User:Yamaha5/ConflictBot

From Wikidata
Jump to navigation Jump to search

Wrong Interwiki Namespace

[edit]
sql fawiki_p 'SELECT /*SLOW OK */ page_title,page_namespace ,ll_title  FROM page  JOIN langlinks ON page_id = ll_from WHERE page_namespace = 0 AND page_is_redirect = 0 AND ll_lang="en" AND ((ll_title LIKE "%Template:%") OR (ll_title LIKE "%Category:%") OR (ll_title LIKE "%Wikipedia:%") OR (ll_title LIKE "%Portal:%") OR (ll_title LIKE "%User:%") OR (ll_title LIKE "%talk:%") OR (ll_title LIKE "%Talk:%")) GROUP BY page_id;' >foo.txt

Templates Wrong interwiki

[edit]
sql fawiki_p 'SELECT page_title FROM page JOIN langlinks ON page_id = ll_from WHERE page_namespace = 10 AND page_is_redirect = 0 AND (page_title LIKE "%/doc%" OR page_title LIKE "%/Doc%") GROUP BY page_title ORDER BY COUNT(ll_from) DESC;' >foo2.txt

Bot code

[edit]

This code lists the pages which has wrong interwiki for example:

  • fa:a > en:a > fa:b
  • fa:a > en:a > nopage

you can change fa with other local wiki (de,it,ru,...)

It will report the conflicts on WrongInterList.txt file.

options

[edit]

by changing 'namespace' you can get query for other namespaces

code

[edit]
#!/usr/bin/python
# -*- coding: utf-8 -*-
# BY: رضا (User:reza1615 on fa.wikipedia)
# Distributed under the terms of the CC-BY-SA 3.0 .
import codecs,config,wikipedia
import MySQLdb as mysqldb
items_a,items_b,items_c=[],[],{}
text_w,q_text=u'\n',u'\n'

#--------------------------------------------------need change---------------------------
first_wiki='fa'
second_wiki='en'
'''
Mediawiki Important Namespaces
0  =  Main
10 = Template
14 = Category
'''
namespace="0"

#----------------------------------------------------------------------------------------
if int(namespace)>0:
    first_wiki_site = wikipedia.getSite(first_wiki)
    first_wiki_pre=first_wiki_site.namespace(int(namespace), all = True)[0]+u':'
    
    second_wiki_site=wikipedia.getSite(second_wiki)

Activity:
Answer these questions from the ConflictBot page.
1. To which file does the query under "Templates Wrong interwiki" send its output?
2. Which file will the conflicts be reported on?
3. Under what license terms is the code distributed?

Recorded information:
orthorhombic CrVO4 in Cmcm by SevenNet-0 (machine-learned potential) -> volume 12 Å³ per atom [measured: volume 11.38 Å³/atom (diffraction)]
Hf$_{4}$Sn$_{2}$SiGeO$_{16}$ in Pmmm, -1% strain applied along the [010] axis by PBE -> volume 12 Å³ per atom
ordered WS$_{0.5}$Se$_{1.5}$ in P3m1, +0.75% strain applied along the [1$\bar{1}$00] axis by PET-MAD-S 1.6+D3(BJ) (machine-learned potential) -> volume 20 Å³ per atom
CaZn$_{2}$Sb$_{2}$ in P$\bar{3}$m1 by PBE -> volume 26 Å³ per atom [measured: volume 25.50 Å³/atom (diffraction)]
MgPd$_{6}$Au in P4/mmm, +1.5% isotropic strain within the (110) plane by EAM (force field) -> volume 16 Å³ per atom
Ti2W2CN in I-4m2 by LDA -> volume 12 Å³ per atom
ordered Ga$_{0.5}$Al$_{0.5}$P in P$\bar{4}$m2, +1.2% isotropic strain within the (110) plane by PW91 -> volume 21 Å³ per atom
GaGe$_{2}$SbTe$_{5}$ in P3m1, +1.5% isotropic strain within the (0001) plane by rVV10 -> volume 30 Å³ per atom
ordered W$_{0.5}$Mo$_{0.5}$N in P6$_{3}$/mmc by LDA -> volume 10 Å³ per atom
InGaAl₂O₆ in P-3m1, No. 164 by PBEsol -> volume 10 Å³ per atom
Ag$_{3}$In$_{4}$Sn in Pm, +1% strain applied along the [001] axis by PBEsol -> volume 22 Å³ per atom
Sc4GaN5 in R-3m by PBEsol -> volume 11 Å³ per atom
BaPbZr$_{2}$O$_{6}$ in I$\bar{4}$2m by r2SCAN -> volume 14 Å³ per atom
In in R$\bar{3}$m by PET-OMat-S (machine-learned potential) -> volume 28 Å³ per atom [measured: In (I4/mmm): volume 25.49 Å³/atom (diffraction)]
ordered Ge$_{0.25}$Si$_{0.75}$ in Fmm2 by SevenNet-l3i5 (machine-learned potential) -> volume 22 Å³ per atom
Ru$_{4}$RhCo$_{3}$ in Pmm2, +2% isotropic strain within the (001) plane by PBEsol -> volume 13 Å³ per atom
Na$_{2}$CoSnO$_{4}$ in C2/m, +1% isotropic strain within the (001) plane by PET-OMat-S (machine-learned potential) -> volume 12 Å³ per atom
ordered TiSi$_{0.5}$Ge$_{0.5}$ in Pmmm, +1% isotropic strain within the (001) plane by PBE -> volume 15 Å³ per atom
CdMgGa$_{4}$O$_{8}$ in F$\bar{4}$3m, +2% isotropic strain within the (001) plane by SevenNet-0 (machine-learned potential) -> volume 12 Å³ per atom
HfGeO4 in I41/a by revPBE -> volume 11 Å³ per atom [measured: volume 10.34 Å³/atom (diffraction)]
InAlPAs in Pmm2, +2% strain applied along the [100] axis by PET-MAD-S 1.6 (machine-learned potential) -> volume 24 Å³ per atom
Li$_{2}$AuSn in F$\bar{4}$3m, at p = 5 GPa by r2SCAN -> volume 16 Å³ per atom [measured: Li2AuSn (F-43m) at ambient pressure: volume 16.68 Å³/atom (diffraction)]
RbAlO$_{2}$ in Fd$\bar{3}$m by PET-OMAD-S (machine-learned potential) -> volume 16 Å³ per atom [measured: volume 15.47 Å³/atom (diffraction)]
Al$_{3}$B$_{2}$As$_{5}$ in R3m by PBEsol -> volume 19 Å³ per atom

Crystal	Theory	Remark	Result
Pnma IrGe(001) on I4/mmm Ba4Sb2O(001)	r2SCAN+rVV10	-	minimum interfacial distance 2.83 Å; interface dipole potential 2.06 eV
Ni(110) (Fm3̄m) contact on RbDyO₂(101̄4) (R3̄m)	r2SCAN+rVV10 with HSE06 band edges	this method failed a lab check: a barrier's change between two metals on one substrate; 4f levels left out	n-type Schottky barrier height 1.78 eV; p-type Schottky barrier height 3.26 eV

DFT results

compound; case; functional; remark; adsorption energy, defined as E(adsorbate/surface) − E(surface) − E(free adsorbate) [eV]
AlMe2Cl adsorbed on α-cristobalite SiO2(101) with 4.9 Si-CH3 per nm²; coverage 0.61 × 10¹⁴ cm⁻², molecular state; RPBE-D3//r2SCAN+rVV10; "not checked against measurements; counts from the monomer, though the vapour can be largely dimers"; -0.26
SiH(NMe2)3 adsorbed on Si(100)-(2×1), with one H on each dimer atom; coverage 0.85 × 10¹⁴ cm⁻², molecular state; HSE06-D3//r2SCAN+rVV10; not checked against measurements; -0.69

Result of this exercise:
1. The output goes to foo2.txt.
2. The conflicts will be reported on the WrongInterList.txt file.
3. The code is distributed under the terms of the CC-BY-SA 3.0.